January 4: Day Eleven

Go to Day Ten

Memory is a powerful brain function and the way we use it is both limiting and transformative. When I consider moments in time, key decision points, or forks in the road, I wonder, “What if I had made a different choice.”

As I reflect back on my life, I often conclude that, in the end, no matter what choice I would have made, it would not have altered the outcome. I am who I am, and in the end I could never put up with the status quo; to have truly had a different life, I would have had to fall in line, something I simply can’t do.

When I think of Agustus Toplady’s strict view of predestination, of the irresistible nature of God’s grace, his arguments become more convincing. I am meant to be where I am today; it is my destiny.

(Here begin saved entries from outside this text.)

Q: What does r2SCAN give for Ge2Te3 [C2/m]?
A: The shear modulus is 3 GPa and the Young's modulus (Y) is 8 GPa.

Q: What does r²SCAN, from the Fermi surface give for Nb4TaBa2O9 [P4/mmm]?
A: The average plasma frequency is 3.06 eV.

Q: What does r2SCAN give for the (100) surface of Mg2SnSiP4 [I-4]?
A: The specific surface energy is 1.05 J m⁻².

Task: estimate the r2SCAN result for the (010) surface of β-SnB4O7.
Answer: specific surface energy 0.58 J m⁻²

Q: What does derived from first-order quasi-harmonic phonons in HSE06 (with r²SCAN's k-mesh correction) give for Al2MgGeN4 [I-42m]?
A: The HSE06 thermoelastic relaxation strength Δ at 300 K is 2.40 parts per thousand.

Task: estimate the r²SCAN+rVV10 result for Cd2MgTe3 [Cc] (temperature: 300).
Answer: lattice thermal conductivity along the most conductive direction at 300 K (BTE, r2SCAN) 3.84 W/m-K, κL (avg., isotopically pure, 300 K, r2SCAN-BTE) 3.55 W/m-K, proportion of heat-carrying phonon scattering due to four-phonon interactions in an r2SCAN BTE calculation at 300 K 23.6 %, r2SCAN BTE mean free path Λ50 at 50% thermal conductivity accumulation at 300 K 163.3 nm, lattice contribution to the thermal conductivity along a at 300 K (Boltzmann transport, r2SCAN functional) 3.60 W/m-K and b-axis κl at T = 300 K obtained by solving the BTE with the r²SCAN functional 3.40 W/m-K

Task: estimate the HSE06 result for ScBiS3 [R3c].
Answer: calculated band gap Eg 2.44 eV

Q: What does r2SCAN give for Zn3AuSr4 [P4/mmm]?
A: The K0 is 32 GPa.

Task: estimate the PBEsol result for CoB [Pnma].
Answer: mass density 7.70 g/cm^3, energy relative to competing phases -173 meV/atom and density of states at the Fermi energy 0.10 per eV per atom
Experiment gives it a density of 7.323 g/cm³ (X-ray).

Q: What does r²SCAN+rVV10 give for the (0001) surface of SbTe [P-3m1]?
A: The specific surface energy is 0.17 J m⁻².

Task: estimate the HISS result for SrGeSe2 [P21/c].
Answer: calculated bandgap energy Eg from HISS 2.16 eV and calculated smallest vertical gap relative to the band gap Eg, both from HISS 0.00 eV

Q: What does r²SCAN+rVV10 give for Ga2Se [P-3m1]?
A: The shear modulus is 31 GPa and the Young's modulus (Y) is 77 GPa.

Q: What does r²SCAN+U give for SrV10O15 [Cmce] (remark: the magnetic order is undecided)?
A: The magnetic moment is 0.00 μ_B/atom.

Q: What does r2SCAN give for the (010) surface of HgCu2SiSe3S [Cm]?
A: The specific surface energy is 0.46 J m⁻².

Q: What does PBEsol give for L12 Fe3Ge?
A: The mean spin polarisation of the phonon-limited current is 37 %, the maximum current spin polarization in any direction (electron–phonon scattering only) is 37 %, the absolute value of the average spin polarisation of the phonon-limited current is 37 % and the ρph(300 K) along the most conductive axis is 23.71 μΩ-cm.

Q: What does r²SCAN+rVV10 give for the (210) surface of ordered In0.75Ga0.25Bi [P-43m]?
A: The specific surface energy is 0.46 J m⁻².

Q: What does r2SCAN give for ScHfSb [P4/nmm]?
A: The magnetic moment is 0.00 μ_B/atom.

Q: What does r2SCAN give for SrMgCl4 [P2/c]?
A: The mean atomic volume is 25.3 A^3/atom.

Q: What does the Boltzmann equation for a metal (on r²SCAN's electron-phonon coupling, with PBEsol's spin-orbit correction) give for SnMo3Nb3Si [R3]?
A: The electronic mean free path ℓ at T = 300 K from r²SCAN, with any spin–orbit coupling correction included is 4.0 nm, the phonon-limited electrical resistivity at 300 K (r2SCAN, including any spin-orbit correction) is 55.71 μΩ-cm, the r2SCAN resistivity of a square wire of width 8 nm at 300 K, including any spin-orbit correction is 71.4 μΩ-cm, the electron transport relaxation time τtr at 300 K (Drude model, r2SCAN, incl. any SOC correction) is 9.9 fs, the electrical resistivity anisotropy ratio (max/min) is 1.03 and the ρph(300 K) along the most conductive axis is 54.51 μΩ-cm.

Task: estimate the r2SCAN result for Al2Sr3As4 [C2/c].
Answer: lattice contribution to the thermal conductivity along a at 300 K (Boltzmann transport, r2SCAN functional) 1.85 W/m-K, b-axis κl at T = 300 K obtained by solving the BTE with the r²SCAN functional 1.94 W/m-K, c-axis lattice thermal conductivity at 300 K from the Boltzmann transport equation with r2SCAN 1.54 W/m-K, r2SCAN BTE mean free path Λ50 at 50% thermal conductivity accumulation at 300 K 31.8 nm, κL (avg., isotopically pure, 300 K, r2SCAN-BTE) 1.78 W/m-K and proportion of heat-carrying phonon scattering due to four-phonon interactions in an r2SCAN BTE calculation at 300 K 11.0 %

Q: What does r2SCAN give for VZrC2 [R-3m]?
A: The r2SCAN Fermi-surface spread of the superconducting gap Δk, including any spin-orbit correction is 56 %, the London magnetic penetration depth of the defect-free crystal (r2SCAN plus any SOC correction) is 59 nm, the coherence length ξ of the defect-free superconductor from r2SCAN, with any correction for spin-orbit interaction is 26 nm, the λep⟨(ħω)²⟩ in r²SCAN, including any correction for spin–orbit coupling is 1184 meV² and the logarithmic average phonon frequency ω_log is 23.3 meV.

Task: estimate the r2SCAN result for Ga8CoLi2 [P4/mmm].
Answer: mass density 6.11 g/cm^3, energy relative to competing phases 62 meV/atom, energy of cohesion 2.96 eV atom⁻¹ and density of states at the Fermi energy 0.29 per eV per atom

Task: estimate the r²SCAN+rVV10 result for the (001) surface of Cu2SiTe2Se [Cc] (remark: may be polar).
Answer: specific surface energy 0.48 J m⁻²

Q: What does r2SCAN give for ordered Hf0.75Zr0.25O2 [I-42m]?
A: The K0 is 197 GPa.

I’ve been listening to Am I Losing Your Memory or Mine? performed by George Jones. He sings, “I’ll get over you, but I really don’t want to.” The beauty of the song is in the way Jones delivers it, and the fact that it is a love song to a memory.

She is gone. And now her memory is leaving too. Is that a failure in brain function, or is that last shimmer of her walking out the door as well. “I don’t know myself which memory is left,” Jones sings.

Should memory be overcome? Should we hold on to them for reference? Can we change the past with our memories of it? And if we could, would that change our present state?

The precious sadness of the past is nostalgia. But memories can be transformative too, a reminder that we are where we should be, that different choices don’t change our fundamental choice to be ourselves.